Value Proposition Test - Landing Page
A landing page used as a minimum viable product evaluates whether a particular type of customer wants a proposed product based on actual behavior (as opposed to a declared preference). This technique typically includes buying advertising or generating targeted traffic to a small website that describes the product idea. The prospect confirms their interest by:
- 1.Leaving an email address, or
- 2.Going through a checkout process that simulates the purchase of the product
- Is the customer interested enough in the value proposition to spend money?
- Is the product idea attractive to a particular segment or niche?
- Is the product positioned effectively against alternative solutions to the problem?
- Quantitative validation
- Value proposition
- Audience selection strategy
- 1 day to set up landing page, ideally based on actual prospect language used during customer development
- 1+ days to drive traffic (depends on amount of time or money you are willing to spend)
- Ability to set up a landing page with an appropriate service (e.g., QuickMVP, Unbounce, Leadpages)
- Small advertising budget to target relevant keywords, or demographic-use “daily budget” limits to control exact ad spend for this purpose
- Advertiser’s account with paid traffic source
- 1.Identify sub-niche/persona most likely to be interested in the product idea.
- 2.Research relevant keywords and demographics.
- 3.Brainstorm ads.
- 4.Formulate the experiment’s success criterion as expected conversion rate (for leaving email or completing fake purchase).
- 5.Edit a landing-page template with the product description and value proposition.
- 6.Run ads.
In the context of a landing-page MVP, conversion rate here approximates what percent of this particular niche, keyword, or traffic source are interested in the product. It approximates unmet demand among members of that niche.

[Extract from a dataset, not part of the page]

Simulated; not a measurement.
{"formula": "CuInCr4S8", "space_group": "F-43m", "property": "surface energy and band edges", "of": {"face": "(3 1 1)", "terminations": ["2 S (out of 3 S), with S at 0.18 Å beneath it as cut", "S (out of 3 S), with Cr at 0.70 Å beneath it as cut"]}, "method": {"name": "r²SCAN on a slab", "program": "dft"}, "notes": ["The cut shares one plane's atoms unevenly between the two sides, and a face that ends in a whole plane can have very different values.", "The cut breaks 9.5 Cr–S (2.39 to 2.44 Å), 2.4 Cu–S (2.31 Å) and 1.2 In–S (2.44 Å) bonds per nm², for the two new faces together.", "The slab's two sides differ, so its energy and stress are their means, and any pair of numbers is in the order of the terminations.", "The slab is bare and stoichiometric. A learned potential (PET-OMat) chose its cut.", "The remaining notes are on the crystal's structure and ground state.", "r²SCAN can choose the wrong magnetic order, or give one to a crystal that really has none."], "caution": "Some of these results are doubtful; see the notes after them.", "structure": {"cell": {"a": 10.073}, "sites": [["Cu", "4a", 0, 0, 0], ["In", "4c", 0.25, 0.25, 0.25], ["Cr", "16e", 0.6304, 0.6304, 0.6304], ["S", "16e", 0.3897, 0.3897, 0.3897], ["S", "16e", 0.8676, 0.8676, 0.8676]], "relaxed_in": "r²SCAN", "starting_structure": "a calculated one from the Materials Cloud three-dimensional crystals database, as copied in the data set Massive Atomic Diversity", "slab": {"atoms": 168, "thickness_A": 18.2, "surface_cell": {"a": 12.32, "b": 14.23, "gamma": 106.6}}}, "values": {"mean_surface_energy_J_per_m2": null, "ionisation_energy_eV": null, "electron_affinity_eV": null}, "ground_state": {"method": "r²SCAN", "program": "dft", "energy_above_hull_meV_per_atom": 0, "magnetic_order": "antiferromagnetic"}, "notes_on_the_results": {"notes": ["As cut, the slab has an electric field inside, from a polar cut or from charge that passes between its sides, and it wasn't relaxed. Another termination of this face needn't have one. Such a field tilts a slab's levels, and makes its energy depend on its thickness. So its figures are unreliable, and none is given as a value.", "The remaining notes are on the crystal's structure and ground state.", "In its magnetic order, a distortion strains the crystal by up to 0.3% and shifts atoms by up to 0.01 Å, which is averaged out in the structure that is given.", "Without a U, the gap in r²SCAN of a compound with moments on an open d shell can be several times too narrow."], "on_the_method": {"known_error": "None applies, since it gives no value."}}, "run_times": {"this_property": ["The learned potential PET-OMat, first guess at the structure, which DFT may not use (28 atoms): 8 s on 4 vCPUs (Intel Xeon).", "The learned potential PET-OMat, screening and relaxations of candidate slabs, 7 runs: from 12 s (at most 96 atoms) to 2.7 min (at most 200 atoms, 2 faces) on 16 vCPUs (Intel Xeon), summing to 11 min.", "r²SCAN single point, 20 runs (spin-polarised): from 24 s (28 atoms, 60 k-points) to 9.0 min (168 atoms, 6 k-points, cell with vacuum) on 16 vCPUs (AMD EPYC), summing to 61 min.", "r²SCAN single point, 4 runs (28 atoms, spin-polarised): from 23 s (3×3×3 k-mesh) to 42 s (32 k-points) on 4 vCPUs (AMD EPYC), summing to 2.3 min.", "r²SCAN single point, 4 runs (spin-polarised, cell with vacuum): from 17 min (168 atoms, 20 k-points) to 56 min (140 atoms, 30 k-points) on 32 vCPUs (Intel Xeon), summing to 2.2 h.", "r²SCAN relaxation in a fixed cell, 4 runs (spin-polarised, cell with vacuum, 5 steps): from 73 s (56 atoms, 6 k-points) to 5.1 min (168 atoms, 4 k-points) on 16 vCPUs (AMD EPYC), summing to 13 min.", "r²SCAN single point with band energies, 2 runs (bands at 14 k-points, spin-polarised, cell with vacuum): 4.9 min (84 atoms, 12 k-points) and 18 min (168 atoms, 6 k-points) on 16 vCPUs (AMD EPYC).", "r²SCAN single point with band energies (28 atoms, 18 k-points, bands at 1 k-point, spin-polarised): 23 s on 4 vCPUs (AMD EPYC).", "HSE06 single point with band energies (28 atoms, 18 k-points, bands at 1 k-point, spin-polarised): 73 s on 16 vCPUs (AMD EPYC).", "HSE06 single point (56 atoms, 6 k-points, spin-polarised, cell with vacuum): 63 min on 32 vCPUs (AMD EPYC).", "HSE06 single point, out of memory (112 atoms, 4 k-points, spin-polarised, cell with vacuum): 26 s on 16 vCPUs (AMD EPYC).", "Together these used 133 vCPU-hours.", "These runs were for 7 cuts of its faces together."]}}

If the conversion rate obtained exceeds your predetermined signpost value, the landing-page MVP confirms that this particular audience is interested in the product. Assuming you chose a large enough niche, the idea is worth pursuing further. If not, this audience is not interested in the product idea. At that point, you will need to pivot on your audience or dig deeper into your audience’s actual needs.
- Not specifying success criteria up front: A very common anti-pattern is that founders attempt to run a landing page experiment without committing to a clear cutoff value up front. If they get results they don’t expect, they question their process.
- Over-optimizing the landing page for sales: With a landing-page MVP, you are measuring how much demand exists for the product without conversion-rate optimization (otherwise you won’t be able to know whether you met your success criteria because it’s a good idea or whether you’re good at using countdown counters effectively).
- Warm traffic: If possible, try to use completely cold traffic, particularly if you are comparing a few possible ideas. If prospects are already aware of your product, you as a founder, or your brand, this will skew your conversion rate upwards unpredictably.